San Francisco Chronicle

Move to dig up former dictator Franco begins

- By Barry Hatton and Ian Sullivan Barry Hatton and Ian Sullivan are Associated Press writers.

MADRID — Spain’s center-left government approved legal amendments Friday to make sure that the remains of former dictator Gen. Francisco Franco will be dug up and removed from a controvers­ial national mausoleum honoring the nation’s civil war dead.

The minority Socialist government is certain that parliament will endorse the amendments, probably in a debate next month, deputy prime minister Carmen Calvo told reporters.

The amendments to Spain’s Historical Memory Law of 2007 grant the government the power to exhume Franco’s body. That change aims to thwart legal efforts by Franco’s descendant­s and supporters to block the exhumation in the courts.

Removing Franco’s remains from the Valley of the Fallen, a mausoleum he ordered built 30 miles northwest of Madrid, would be a momentous event in Spain, which still bears social and political scars from the country’s 1936-39 civil war.

The vast Valley of the Fallen complex is the most conspicuou­s public legacy of Franco’s rule, built by the dictator as a tribute to those killed in the war in which he deposed Spain’s democratic government.

Some 34,000 people from both sides of the fighting are buried at the site, most of them never identified.

“Having Franco’s tomb (at the complex) shows a lack of respect ... for the victims buried there,” Calvo said. She noted that a visiting U.N. delegation said four years ago that “democracy is incompatib­le with a tomb that honors the memory of Franco.”

In addition to exhuming Franco, the government also plans to unearth and identify the 114,000 or so victims of the civil war and the four decades of dictatorsh­ip that followed under Franco, who died in 1975.

An exhumation of Franco’s embalmed body — possibly as early as October — would cement the government’s reformist, liberal credential­s after taking power last June.
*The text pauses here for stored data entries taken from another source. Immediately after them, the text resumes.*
{"compound": "DyCuOSe", "space_group": "P4/nmm", "method": "r2SCAN meta-GGA", "field gradient Vzz (Cu) [×10²¹ V/m²]": -0.59, "field gradient's asymmetry (Cu)": 0.00, "quadrupole coupling size (Cu) [MHz]": 3.13, "highest NQR line (Cu) [MHz]": 1.56, "field gradient Vzz (O) [×10²¹ V/m²]": 0.88, "field gradient's asymmetry (O)": 0.00}
{"compound": "Zr3Ni8Ga intermetallic", "space_group": "R3m", "method": "r2SCAN meta-GGA", "field gradient Vzz (Ga) [×10²¹ V/m²]": -0.15, "field gradient's asymmetry (Ga)": 0.00, "quadrupole coupling size (Ga) [MHz]": 0.602, "highest NQR line (Ga) [MHz]": 0.301}
{"compound": "CdAmTiSbO7", "space_group": "Imma", "method": "r2SCAN meta-GGA", "field gradient Vzz (Sb) [×10²¹ V/m²]": 7.08, "field gradient's asymmetry (Sb)": 0.46, "quadrupole coupling size (Sb) [MHz]": 93.0, "highest NQR line (Sb) [MHz]": 26.8}
{"compound": "titanium phosphide (Ti3P)", "space_group": "I-4", "method": "r2SCAN meta-GGA", "field gradient Vzz (P) [×10²¹ V/m²]": 1.48, "field gradient's asymmetry (P)": 0.44}
{"compound": "PrInO3", "space_group": "Pnma", "method": "r2SCAN meta-GGA", "field gradient Vzz (In) [×10²¹ V/m²]": -2.33, "field gradient's asymmetry (In)": 0.92, "quadrupole coupling size (In) [MHz]": 43.5, "highest NQR line (In) [MHz]": 6.72}
{"compound": "Sr8Bi5I", "space_group": "I-4", "method": "r2SCAN+rVV10", "field gradient Vzz (I) [×10²¹ V/m²]": 0.92, "field gradient's asymmetry (I)": 0.00, "quadrupole coupling size (I) [MHz]": 15.3, "highest NQR line (I) [MHz]": 4.59}
{"compound": "francium lead sulfide (Fr2PbS2)", "space_group": "P2_1/c", "method": "r2SCAN+rVV10", "field gradient Vzz (Pb) [×10²¹ V/m²]": 23.4, "field gradient's asymmetry (Pb)": 0.79}
{"compound": "potassium gallium antimonide (KGaSb)", "space_group": "Pmmn", "method": "r2SCAN+rVV10", "field gradient Vzz (K) [×10²¹ V/m²]": -0.59, "field gradient's asymmetry (K)": 0.24, "quadrupole coupling size (K) [MHz]": 0.862, "highest NQR line (K) [MHz]": 0.435, "field gradient Vzz (Sb) [×10²¹ V/m²]": -15.3, "field gradient's asymmetry (Sb)": 0.14}
{"compound": "LiYAsH", "space_group": "P4/nmm", "method": "r2SCAN meta-GGA", "field gradient Vzz (As) [×10²¹ V/m²]": 4.17, "field gradient's asymmetry (As)": 0.00, "quadrupole coupling size (As) [MHz]": 31.4, "highest NQR line (As) [MHz]": 15.7, "field gradient Vzz (H) [×10²¹ V/m²]": -0.054, "field gradient's asymmetry (H)": 0.00}
{"compound": "Ti8RhCu3 intermetallic", "space_group": "P4/mmm", "method": "r2SCAN meta-GGA", "field gradient Vzz (Rh) [×10²¹ V/m²]": 2.39, "field gradient's asymmetry (Rh)": 0.00}
{"compound": "Ba8SrPt4 intermetallic", "space_group": "C2/m", "method": "r2SCAN meta-GGA", "field gradient Vzz (Sr) [×10²¹ V/m²]": -1.35, "field gradient's asymmetry (Sr)": 0.37, "quadrupole coupling size (Sr) [MHz]": 9.99, "highest NQR line (Sr) [MHz]": 1.65}
{"compound": "yttrium aluminum silicide (Y2AlSi3)", "space_group": "Fmmm", "method": "r2SCAN meta-GGA", "field gradient Vzz (Al) [×10²¹ V/m²]": -0.22, "field gradient's asymmetry (Al)": 0.86, "quadrupole coupling size (Al) [MHz]": 0.765, "highest NQR line (Al) [MHz]": 0.207}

DFT results

Compound & Symmetry & System & Theory & Remark & Result \\
\hline
HgPbSe2 & P-4m2 & - & PET-OMat-S (machine-learned potential) & - & volume 35.7 Å³/atom \\
Hg3Mg3S5Te & P3m1 & - & DFT-r2SCAN & - & lowest optical phonon at the zone centre (negative if imaginary) 10.59 cm⁻¹ \\
Al2H3Rb3Sb3Sc & R3 & - & GAM & - & volume 30.1 Å³/atom \\
ordered GaP0.5Sb0.5 & P-4m2 & - & DFT (LDA) & - & volume 23.6 Å³/atom \\
CGaV2 & P6_3/mmc & +3.6% strain along the [11-20] axis, no transverse cell relaxation & r2SCAN+SOC & - & density of states within about 0.2 eV of the Fermi level 0.585 states/eV per atom; energy relative to the unstrained cell 15.51 meV/atom; uniaxial stress, positive in tension 11.33 GPa \\
MnFeInGa & Pmmm & -1% biaxial strain in the (010) plane & LAK & - & net magnetic moment 1.51 μB/atom \\
Ba3SrO8 & Immm & - & MACE-MPA-0+D3(BJ) (machine-learned potential) & - & elastic Debye temperature 323.6 K \\
CdNaRbS4Sn & I-4 & - & revPBE0+SOC & - & computed band gap 3.79 eV \\
TiAuIn & F-43m & - & PET-OMAD-S+D3(BJ) (machine-learned potential) & - & longitudinal speed of sound in a polycrystal 4.407 km/s; transverse speed of sound in a polycrystal 2.273 km/s; elastic Debye temperature 280.6 K \\
IrMoNb2 & Fm-3m & - & DFT-PBEsol & - & elastic constant C44 100.8 GPa; Drude plasma energy (mean over directions) 5.452 eV; resistivity times mean free path, ρλ (mean over directions) 8.047 10⁻¹⁶ Ω m²; Poisson's ratio (Hill average) 0.330; longitudinal speed of sound in a polycrystal 5.622 km/s; transverse speed of sound in a polycrystal 2.835 km/s \\
AlGaSc & P4/nmm & - & LAK & doubtful: it includes the strain energy of another functional's geometry & formation energy -0.50 eV/atom \\
As2Au3CsRb2 & R-3m & - & DD-r2SCANH & - & computed band gap 2.11 eV \\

DFT results

r2SCAN+rVV10 run on CoIn2Te4 in I-42m finished: mean spins with what they induce (Co) = 3 μB
DFT-r2SCAN run on Gd3In3Pt2 in #189 finished: sizes of spin moments (with spin-orbit coupling, Gd) = 7.05 μB
DFT-r2SCAN run on GaIrPdSnSr in #129 finished: shear modulus = 36.5 GPa, Young's modulus = 97.1 GPa, Poisson ratio = 0.33, density = 9.11 g/cm³, hydrostatic bulk modulus = 95.5 GPa, universal anisotropy index = 0.20
DFT-r2SCAN run on Ca2Ir4Ge3As in P-4m2 finished: shear modulus = 42.2 GPa, Young's modulus = 116 GPa, Poisson ratio = 0.37, density = 10.5 g/cm³, hydrostatic bulk modulus = 149 GPa, universal anisotropy index = 0.11
DFT-r2SCAN run on SbTi6Zn in #187 finished: formation energy = -0.3 eV/atom
r2SCAN+rVV10 run on AgBa2Bi in #123 finished: states at Fermi level with spin-orbit coupling = 0.34 per eV per atom
r2SCAN+rVV10 run on BaBiCuSb in #129 finished: colour CIELAB (L*) = 64, colour CIELAB (a*) = 16, colour CIELAB (b*) = -3, colour CIELAB (C*) = 17
r2SCAN+rVV10 run on C13H10FNO in P21 finished: electron density of states mass = 6.2 m_e, effective density of conduction states at 300 K = 3.8e+20 per cm³, distance to the next conduction band = 0.00 eV, hole mass = 3.0 m_e, hole density of states mass = 3.5 m_e, effective density of valence states at 300 K = 1.6e+20 per cm³
DFT-HSE06 run on NiSb2Se4 in #12 finished: theoretical least direct gap = 1.31 eV, theoretical band gap with spin-orbit coupling = 1.24 eV
r2SCAN+rVV10 run on Br8ClNb2 in #2 finished: hole mass (at 2° from [1−11]) = 0.57 m_e, hole mass (at 6° from [1−1−1]) = 11 m_e
DFT-r2SCAN run on CeH7Ni4Pd in #216 finished: theoretical band gap = 0.0 eV
DFT-r2SCAN run on NbScZn17 in #160 finished: states at the Fermi level = 0.26 per eV per atom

Calculations on the (001) surface plane of Ti2N in Cmcm, #63 with r2SCAN yield a surface energy σ of 2.03 J/m².

With r²SCAN+rVV10, we obtain for the (107) surface plane of Sr2Cr3As2O2 in I4/mmm, #139 (remark: perhaps lowered by a distortion) a surface energy σ of 1.35 J/m².

With LDA, we obtain for CaRh2Ge2 in I4/mmm, #139 a magnetic moment of 0.00 Bohr magnetons per atom.

Calculations on YS2 in C2/m, #12 with r2SCAN yield a calculated density of 3.69 g cm⁻³, an E_hull (compound itself excluded from the hull) of 3 meV/atom and an E_coh of 5.34 eV atom⁻¹. Experimentally, YS2 (phase not stated) has a density of 4.35 g/cm³ (x-ray).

r2SCAN meta-GGA run on orthorhombic Sc2AlN3 in #71, +0.5% (001) biaxial strain finished: V/N = 10.5 Å³/atom
DFT (PBEsol) run on K3TaNb2O9 in Cm, -1% biaxial strain in the (100) plane finished: V/N = 12.6 Å³/atom
PBE+U run on cubic Na10EuSn12 in #217 finished: V/N = 31.6 Å³/atom; vs measured: volume = 30.70 Å³/atom (diffraction)
DFT (PBE) run on Ba2Ti2N3F3 in Cm finished: V/N = 15.1 Å³/atom
RPBE run on orthorhombic Ba2Sn in #62 finished: V/N = 46.2 Å³/atom
PET-OMat-S (machine-learned potential) run on monoclinic Hf3Nb3C2N4 in #12, C2/m ordered phase, 33% dissimilar pairs finished: V/N = 11.6 Å³/atom
DFT (PBEsol) run on TiNbGeSi3 in C2, -1% uniaxial strain along [100] finished: V/N = 14.4 Å³/atom
DFT (PBEsol) run on Ga3AlAs4 in R3m, +4.5% uniaxial strain along [1-100] finished: V/N = 23.3 Å³/atom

CdCu2GeSe2S2 [Fmm2], substitutional neodymium impurity at the cadmium site (NdCd) by r²SCAN with HSE06 band edges (remark: 4f levels left out) → (+/0) thermodynamic transition level above the valence band edge 1.21 eV, (+/0) thermodynamic transition level below the conduction band edge 0.01 eV
(0001)-oriented Zn6PtCa2 surface [P-3m1], terminated by 3 Zn over Ca by r2SCAN → tensile surface stress τ averaged over in-plane directions 1.6 N/m
Bi3Mg3La [R-3], substitutional tellurium impurity at the bismuth site (TeBi) by r²SCAN+rVV10 with HSE06 band edges (remark: further charges may be stable) → (+/0) thermodynamic transition level above the valence band edge 1.02 eV, (+/0) thermodynamic transition level below the conduction band edge 0.02 eV
(001)-oriented AgYSe2 surface [P212121], terminated by Se over YAg, Se and Se by r2SCAN → tensile surface stress τ averaged over in-plane directions 0.3 N/m
(10-1)-oriented TeO2 surface [P-1], terminated by O over Te, from the bulk band edges by HSE06 → electron affinity 2.73 eV
K2CuF4 [Cmce], (100) surface, ending in F over K by r2SCAN → occupied surface-state level above the bulk VBM 0.10 eV, tensile surface stress τ averaged over in-plane directions 0.4 N/m
BaLa2ZnS5 [I4/mcm], Zr on La's site by r²SCAN with HSE06 band edges (remark: further charges may be stable) → (+/0) thermodynamic transition level above the valence band edge 1.65 eV, (+/0) thermodynamic transition level below the conduction band edge 0.68 eV
AlIn2Sb3 [I-4m2] by r²SCAN+rVV10 with HSE06 band edges → p-type pinning level above the valence band edge -0.70 eV, depth of the n-type pinning level below EC -0.30 eV
Sc6TeO12 [R-3], electron self-trapping by r2SCAN → polaron self-trapping energy 1.17 eV, energy level below the conduction band minimum 2.59 eV, lattice distortion energy 1.42 eV
AlxHf1−xB2 (x = 0.5) [P6/mmm], random mixed crystal by r2SCAN → mixing enthalpy ΔH_mix 79.4 meV/atom, Ω (regular solution model) 0.953 eV per shared site, crystal density 7.42 g cm⁻³, departure of the cell volume from Vegard's law (positive if larger) 1.5 %
O3-RhNaO2, rhodium antisite on the sodium site (RhNa) by HSE06 → (+/0) thermodynamic transition level above the valence band edge 1.08 eV, (+/0) thermodynamic transition level below the conduction band edge 2.14 eV
BaGe4O9 [P321], oxygen vacancy defect (VO), 6g site at (0.25, 0.51, 0.33) by DD-RSH-CAM (remark: further charges may be stable) → (2+/0) thermodynamic transition level above the valence band edge 4.43 eV, (2+/0) thermodynamic transition level below the conduction band edge 2.84 eV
DFT results

When a neutral missing indium atom (site 2 of 4) in orthorhombic As3In6P2Sb (Pmm2) (24-atom cell) is calculated with r2SCAN, the mean outward shift of the defect site's first shell of neighbours is -0.170 Å and the largest shift of a host atom is 0.200 Å.
We ran r2SCAN on a neutral missing gallium atom in monoclinic Ag2Ga2STe3 (C2) (32-atom cell) and found that its mean outward shift of the defect site's first shell of neighbours is -0.146 Å and its largest shift of a host atom is 0.300 Å.
When a neutral Se vacancy (6-fold site) in Ca6YSe8 (Fm-3m) (30-atom cell) is calculated with r2SCAN, the mean outward shift of the defect site's first shell of neighbours is 0.174 Å and the largest shift of a host atom is 0.192 Å.
We ran r2SCAN on a neutral missing tantalum atom (site 3 of 4) in trigonal C4NbTa4V3 (P3m1) (48-atom cell) and found that its mean outward shift of the defect site's first shell of neighbours is 0.049 Å and its largest shift of a host atom is 0.092 Å.
We ran r2SCAN on a neutral Te vacancy (next to 4 Sc) in CsSc3Cu2Te6 (C2/m) (36-atom cell) and found that its mean outward shift of the defect site's first shell of neighbours is 0.130 Å and its largest shift of a host atom is 0.162 Å.
When a neutral S vacancy in Hf2S3 (R-3) (30-atom cell) is calculated with r2SCAN, the mean outward shift of the defect site's first shell of neighbours is -0.012 Å and the largest shift of a host atom is 0.068 Å.
We ran r2SCAN on a neutral missing arsenic atom (8-fold site) in monoclinic As2Cu2K3Rb (Pm) (32-atom cell) (remark: doubtful: a label or description may not fit the structure that was computed) and found that its mean outward shift of the defect site's first shell of neighbours is -0.087 Å and its largest shift of a host atom is 0.476 Å.
When a neutral missing tantalum atom (site 3 of 3) in monoclinic C3SiTa3Ti (Cm) (24-atom cell) is calculated with PBEsol, the mean outward shift of the defect site's first shell of neighbours is 0.073 Å and the largest shift of a host atom is 0.253 Å.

Removing Franco from the mausoleum, which is owned and operated by the cultural heritage agency, a public-funded body, has long been discussed in Spain. Calvo said the government is fast-tracking the exhumation because it wants to “end a state of affairs which cannot go on any longer.”

The Valley of the Fallen complex includes a mausoleum and basilica in a neoclassic style and is a popular pilgrimage site for people nostalgic for the dictatorsh­ip. It has a 500-foot-tall cross that can be seen from far and wide.